Senate conducts ceremonial functions of the impeachment trial before actual arguments get underway next Tuesday.

Ben Ariel ,

Chief Justice John Roberts swears in senators at start of impeachment trial
Chief Justice John Roberts swears in senators at start of impeachment trial
Reuters

US President Donald Trump’s Senate impeachment trial began on Thursday with the reading of the impeachment articles and the swearing in of Supreme Court Chief Justice John Roberts and the senators who will decide whether Trump should be removed from office.

The Senate conducted its ceremonial functions of the impeachment trial on Thursday before the actual arguments get underway next Tuesday.

House Intelligence Chairman Adam Schiff, a California Democrat and the lead impeachment manager, read the articles aloud in the chamber while senators looked on from their desks, reported CNN.

Roberts was sworn in shortly several hours later. After Roberts swore in the senators, each present member of the chamber came forward and signed the oath book on the floor of the Senate.

The House impeachment managers began the proceedings by reading aloud the two articles of impeachment on the floor of the Senate. The articles, charging the President with abuse of power and obstruction of Congress, were delivered to the Senate on Wednesday.

The Senate officially issued a summons to the President after senators were sworn in to notify him of the trial, and Senate Majority Leader Mitch McConnell (R-KY) set up a series of deadlines for trial briefs to be filed by both the House impeachment managers and the President's legal team.
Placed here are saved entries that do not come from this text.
Computed values

Calculations on Ca3UN4 [P2/c, monoclinic] with r²SCAN yield a per-atom electron population of the occupied U(6d) states of 2.1, an occupied U 6d band center relative to the valence band maximum of -2.31 eV, a per-atom electron population of the occupied U(5f) states of 2.6, an occupied U 5f band center relative to the valence band maximum of -1.02 eV, a per-atom electron population of the occupied N(2p) states of 4.3 and an occupied N 2p band center relative to the valence band maximum of -1.31 eV.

Simulation summary

Cd₂Be₂S₃Te(11-20) surface [P3m1], slab thickness = 3.9 Å by MACE-MPA-0 (machine-learned potential) -> surface energy 0.01 J/m2
Cs₄Pb₄BrCl₁₁ [Pm] by MS2 -> mean electron mass 0.86 m_e
SnSi2GeO8 [P1] by r2SCAN meta-GGA -> mean electronic relative permittivity 2.589, long-wavelength refractive index (mean over directions) 1.609
SnSi₂Ge₃ [P3m1] by DFT-LDA -> density of states within about 0.4 eV of the Fermi level 0.080 states/eV per atom
InAl3As4 [P-43m] by DFT (PBE) -> lattice constant a 5.839 Å
Al₂NP [P3m1], Si substitutional on P, sublattice concentration 1/9 by DFT-LDA (remark: doubtful: the moment doesn't fit the electron count, so bands are partly filled on this k-mesh) -> net spin moment of the cell 0.688 μB, largest spin moment on one atom 0.090 μB
LuLaTe6 [Amm2], sheet, 2 layers by PBE+D3(BJ) -> mean distance to the nearest neighbour 3.110 Å, height between the outermost atoms 21.93 Å, mean spacing of the layers 12.74 Å
nickeline (NiAs), (11-20) slab, slab thickness = 7.2 Å by DFT (PBEsol) -> work function 4.99 eV
InBP₂ [R3m], Si substitutional on P (4-fold site), sublattice concentration 1/14 by PET-MAD-S 1.6 (machine-learned potential) -> substitution energy 1.53 eV
GeSi₉ [Cm], neutral interstitial Cu, Si-rich limit, 30-atom supercell by MACE-MPA-0 (machine-learned potential) -> defect formation energy 1.21 eV
WIrO₄ [I4₁md], Sb substitutional on Ir, with 12.5% antimony by DFT (PBE) -> density of states within about 0.4 eV of the Fermi level 0.477 states/eV per atom
Mg₂ZnO₃(001) surface [Immm], slab thickness = 9.1 Å by PET-OMAD-S (machine-learned potential) -> surface energy 2.18 J/m2
Y3ScB8 [P6/mmm] by MACE-MPA-0 (machine-learned potential) -> elastic Debye temperature 786.1 K
δ′-Ti2N [I41/amd], (001) surface, 4.4 Å film by DFT (PBEsol) -> mean distance to the nearest neighbour 2.079 Å, distance between the film's outermost nuclei 2.521 Å, shortest distance between two atoms 2.075 Å
Na₂CuO₂(010) surface [Immm], slab thickness = 4.5 Å by RPBE -> density of states within about 0.2 eV of the Fermi level 0.730 states/eV per atom, largest spin moment on one atom 0.000 μB
rock-salt ZnO [Fm-3m] by rigid-ion Morse (force field) -> volume 9.1 Å³/atom; vs observed: ZnO (P63mc): volume 11.90 Å³/atom (298 K, diffraction)
ThCu₂Si₂ [I4/mmm], neutral Cu self-interstitial, 25-site supercell, all Δμ = 0 relative to the elemental phases by r2SCAN+D3(BJ) -> defect formation energy 3.40 eV
CoNiAl₂(110) surface [P4/mmm], slab thickness = 6.0 Å by MEAM (force field) -> surface energy 1.49 J/m2
hexagonal MoP by DFT (PBEsol) -> energy of formation -0.76 eV/atom
EuGe2-type CaSi₂(11-20) surface, slab thickness = 3.9 Å by DFT (PBEsol) -> mean distance to the nearest neighbour 2.582 Å, distance between the film's outermost nuclei 2.025 Å, shortest distance between two atoms 2.321 Å
Al2Se3 [R3], neutral Se interstitial, 30-atom cell, Al-rich by DFT (PBEsol) -> defect formation energy 1.95 eV
SnGe [Fmmm], Zn substitutional on Ge, doped with 10% zinc and biaxially strained by +3% in the (001) plane by DFT-LDA -> density of states within about 0.4 eV of the Fermi level 0.423 states/eV per atom
TiTaRu₂ [P4/mmm] by DFT (PBEsol) (remark: without LO-TO splitting) -> top optical phonon 278 cm-1
rutile TiO₂(110) surface, slab thickness = 12.9 Å by HSE06 hybrid DFT -> ionization energy 8.51 eV; vs observed: ionisation energy 8 eV ((110) face)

The trial is set to resume on Tuesday at 1:00 p.m. ET, McConnell said, at which point the Senate is likely to take up a resolution setting the rules of the trial. Then arguments will get underway.

The trial is only beginning this week after House Speaker Nancy Pelosi withheld the formal sending of the articles for four weeks after the House voted on them, as Democrats pushed for Republicans to agree to calling witnesses and obtaining new documents for the trial.

Pelosi said at her weekly press conference Thursday that Senate Republicans are "afraid of the truth," when asked what her response is to Senate Republicans who say they shouldn't have to consider new evidence which wasn't included in the House investigation.

"They don't want to see documents, they don't want to hear from eyewitnesses," Pelosi said. "They want to ignore anything new that comes up."

McConnell has rejected the Democratic demands, saying the question of witnesses should be taken up after the House and the President's legal team make their opening arguments.